A herder brings about 200 goats and they spend roughly a week with us at Google, eating the grass and fertilizing at the same time. The goats are herded with the help of Jen, a border collie. It costs us about the same as mowing, and goats are a lot cuter to watch than lawn mowers.
In fact, goats can serve as unusual live entertainment in urban areas. Last September, the Los Angeles Community Redevelopment Agency brought in goats to clean up a steep downtown area -- prompting passersby to stop and watch. "Some wondered whether the goats were part of a movie scene or some kind of performance art, while others made jokes about the approaching lunch hour and goat barbecue," reported the L.A. Times, which also noted that the goats' services were several thousand dollars cheaper -- and a lot more eco-friendly -- than a weed whacking crew.

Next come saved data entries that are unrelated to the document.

Computed values

When Sb substituting for Bi (3-fold site) in Bi2AsS2 in C2/m (5% Sb) is calculated with AM05, the calculated widest gap near the Fermi level is 0.245 eV and the calculated gap between filled and empty levels is 0.245 eV. When LiTl2SbCl6 in C2/m is calculated with HSE06+SOC, the calculated widest gap near the Fermi level is 3.563 eV and the calculated gap between filled and empty levels is 3.563 eV. When vanadium at the Si position (site 1 of 2) in B<sub>3</sub>Si in Imma, no. 74 (substitution level 1/8) is calculated with HSE06 hybrid DFT, the calculated widest gap near the Fermi level is 1.664 eV, the calculated gap between filled and empty levels is 1.664 eV, the net spin moment of the cell is 1 μB and the largest spin moment on one atom is 0.914 μB. As measured, undoped B3Si (Imma) has a band gap of 2.0 eV (diffuse reflectance). We ran HISS on the neutral O self-interstitial in La<sub>3</sub>SbO<sub>7</sub> in Cmcm, no. 63 (simulation box of 44 atoms) and found that its calculated widest gap near the Fermi level is 5.466 eV and its calculated gap between filled and empty levels is 5.466 eV.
Computed values

C12H10O2PbS2 [P21/c, #14]; r2SCAN+rVV10; mean atoms-in-molecules (AIM) basin volume for Pb: 27.4 Å^3; mean atoms-in-molecules (AIM) basin volume for H: 5.1 Å^3; mean atoms-in-molecules (AIM) basin volume for C: 10.0 Å^3; mean atoms-in-molecules (AIM) basin volume for O: 16.2 Å^3; mean atoms-in-molecules (AIM) basin volume for S: 27.5 Å^3
MgRh2Al10 [Cmcm, #63]; r2SCAN; mean atoms-in-molecules (AIM) basin volume for Mg: 6.7 Å^3; mean atoms-in-molecules (AIM) basin volume for Rh: 36.6 Å^3; mean atoms-in-molecules (AIM) basin volume for Al: 12.6 Å^3
Hf2TiCo2Si3 [Cmcm, #63]; r2SCAN; mean atoms-in-molecules (AIM) basin volume for Hf: 13.8 Å^3; mean atoms-in-molecules (AIM) basin volume for Ti: 11.3 Å^3; mean atoms-in-molecules (AIM) basin volume for Co: 13.8 Å^3; mean atoms-in-molecules (AIM) basin volume for Si: 16.7 Å^3
BiNbNiSe3 [P21/m, #11]; r2SCAN; mean atoms-in-molecules (AIM) basin volume for Bi: 33.5 Å^3; mean atoms-in-molecules (AIM) basin volume for Ni: 12.4 Å^3; mean atoms-in-molecules (AIM) basin volume for Nb: 13.3 Å^3; mean atoms-in-molecules (AIM) basin volume for Se: 28.6 Å^3
Sc3Ag2Sn4 [C2/m, #12]; r2SCAN; mean atoms-in-molecules (AIM) basin volume for Sc: 12.8 Å^3; mean atoms-in-molecules (AIM) basin volume for Ag: 22.2 Å^3; mean atoms-in-molecules (AIM) basin volume for Sn: 30.6 Å^3
BaAu2GaGe [I-4m2, #119]; r2SCAN; mean atoms-in-molecules (AIM) basin volume for Ba: 25.9 Å^3; mean atoms-in-molecules (AIM) basin volume for Au: 26.9 Å^3; mean atoms-in-molecules (AIM) basin volume for Ga: 17.2 Å^3; mean atoms-in-molecules (AIM) basin volume for Ge: 19.3 Å^3
InCrSeF2 [P4/mmm, #123]; r2SCAN; mean atoms-in-molecules (AIM) basin volume for In: 23.0 Å^3; mean atoms-in-molecules (AIM) basin volume for Cr: 10.2 Å^3; mean atoms-in-molecules (AIM) basin volume for Se: 26.9 Å^3; mean atoms-in-molecules (AIM) basin volume for F: 14.3 Å^3
Fe2Ni6Ga [C2/m, #12]; r2SCAN; mean atoms-in-molecules (AIM) basin volume for Fe: 10.4 Å^3; mean atoms-in-molecules (AIM) basin volume for Ni: 11.3 Å^3; mean atoms-in-molecules (AIM) basin volume for Ga: 11.7 Å^3
LaIrCuIn5 [Imm2]; r2SCAN; mean atoms-in-molecules (AIM) basin volume for La: 24.9 Å^3; mean atoms-in-molecules (AIM) basin volume for Ir: 25.2 Å^3; mean atoms-in-molecules (AIM) basin volume for Cu: 18.4 Å^3; mean atoms-in-molecules (AIM) basin volume for In: 22.3 Å^3
Mn5Fe5C4 [P1, #1]; r2SCAN; mean atoms-in-molecules (AIM) basin volume for Mn: 9.6 Å^3; mean atoms-in-molecules (AIM) basin volume for Fe: 10.3 Å^3; mean atoms-in-molecules (AIM) basin volume for C: 9.4 Å^3
HfPd7P2 [I4/mmm]; r2SCAN; mean atoms-in-molecules (AIM) basin volume for Hf: 12.5 Å^3; mean atoms-in-molecules (AIM) basin volume for Pd: 16.5 Å^3; mean atoms-in-molecules (AIM) basin volume for P: 13.2 Å^3
ScHf3Pt4 [Pm]; r2SCAN; mean atoms-in-molecules (AIM) basin volume for Sc: 10.4 Å^3; mean atoms-in-molecules (AIM) basin volume for Hf: 13.4 Å^3; mean atoms-in-molecules (AIM) basin volume for Pt: 24.6 Å^3
Cs2U3RuO12 [R-3m, #166]; r2SCAN; mean atoms-in-molecules (AIM) basin volume for Cs: 40.1 Å^3; mean atoms-in-molecules (AIM) basin volume for U: 14.3 Å^3; mean atoms-in-molecules (AIM) basin volume for Ru: 10.6 Å^3; mean atoms-in-molecules (AIM) basin volume for O: 15.8 Å^3
RbCaNpCl6 [P-31c]; r2SCAN+U; mean atoms-in-molecules (AIM) basin volume for Rb: 30.0 Å^3; mean atoms-in-molecules (AIM) basin volume for Ca: 13.2 Å^3; mean atoms-in-molecules (AIM) basin volume for Np: 21.5 Å^3; mean atoms-in-molecules (AIM) basin volume for Cl: 37.4 Å^3
Cu2Au4Zn5 [P2/m, #10]; r2SCAN; mean atoms-in-molecules (AIM) basin volume for Cu: 11.5 Å^3; mean atoms-in-molecules (AIM) basin volume for Au: 20.1 Å^3; mean atoms-in-molecules (AIM) basin volume for Zn: 13.0 Å^3
LiCoN [Pnma, #62]; r2SCAN; mean atoms-in-molecules (AIM) basin volume for Li: 3.3 Å^3; mean atoms-in-molecules (AIM) basin volume for Co: 13.4 Å^3; mean atoms-in-molecules (AIM) basin volume for N: 13.5 Å^3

Simulation summary

DFT-HSE06 gives the Mn<sub>Nb</sub> defect in Nb (1 in 54) (remark: doubtful) an energy of substitution of 1.60 eV.

GAM predicts that the Ag<sub>i</sub> (q = 0) defect in Ag<sub>5</sub>F<sub>3</sub>Br<sub>2</sub> (space group No. 12) (30-atom cell, from the pure elements) (remark: doubtful: it includes the strain energy of another functional's geometry) has a formation enthalpy of 2.06 eV.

{"formula": "Bi25GaO40", "sg": "P23", "case": "no spin", "xc": "r²SCAN", "formation energy [eV per atom]": -1.29}
{"formula": "Sn11RhInMg5O30", "sg": "No. 8", "xc": "an optimally tuned hybrid with spin-orbit coupling", "calculated band gap [eV]": 2.62}
{"formula": "Co4Te3O12", "sg": "No. 2", "xc": "r²SCAN+U+rVV10", "shear modulus [GPa]": 37, "Young's modulus [GPa]": 93}
{"formula": "FeMn", "sg": "No. 51", "xc": "r²SCAN", "energy of the cheapest swap of two unlike atoms [eV]": 0.35}
{"formula": "Sc2SbSe2", "sg": "No. 166", "xc": "r²SCAN+rVV10", "density [g/cm³]": 4.75, "energy above competing phases [meV/atom]": 193, "cohesive energy [eV/atom]": 4.75, "states at Fermi level [per eV per atom]": 0.26}
{"formula": "Mg2Pt13Ag5", "sg": "R-3m", "xc": "r²SCAN", "net magnetic moment [μB per atom]": 0.00}
{"formula": "Cu5Li2Na3O6F2", "sg": "No. 11", "xc": "r²SCAN", "shear modulus [GPa]": 30, "Young's modulus [GPa]": 76}
{"formula": "Hf2O5H2", "sg": "No. 14", "xc": "r²SCAN", "calculated band gap [eV]": 4.89}
{"formula": "chromium niobate", "sg": "No. 113", "xc": "r²SCAN", "volume [Å³ per atom]": 10.9}
{"formula": "Be4Ni5Si2(112) slab", "sg": "No. 71", "case": "spin-paired calculation", "xc": "r²SCAN", "surface energy [J/m²]": 2.03}
{"formula": "Ge10Si3O26", "sg": "No. 136", "xc": "r²SCAN", "density [g/cm³]": 5.83, "cohesive energy [eV/atom]": 5.30}
{"formula": "MgK2GeS4", "sg": "No. 70", "xc": "r²SCAN+rVV10", "mean surface energy of the equilibrium shape [J/m²]": 0.29, "share of the equilibrium shape on its main form of face [%]": 51, "flatness of the equilibrium shape": 1.13, "elongation of the equilibrium shape": 2.86, "sphericity of the equilibrium shape": 0.80, "formation energy of a 5 nm particle [eV per atom]": -1.156}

Mesa, Ariz., also had goats clean up 30 acres earlier this year. In addition to saving money, the goats also just do a better job than polluting machines, according to the City of Mesa's website:

Goats possess a unique characteristic that separates them from almost all other types of livestock; they will eat just about anything resembling a plant. They can clear vegetation from hard-to-reach places, and they'll eat the seeds that pesticides and mowing leave behind, preventing vegetation from coming back next year.

Efficient! Got goats in your neighborhood?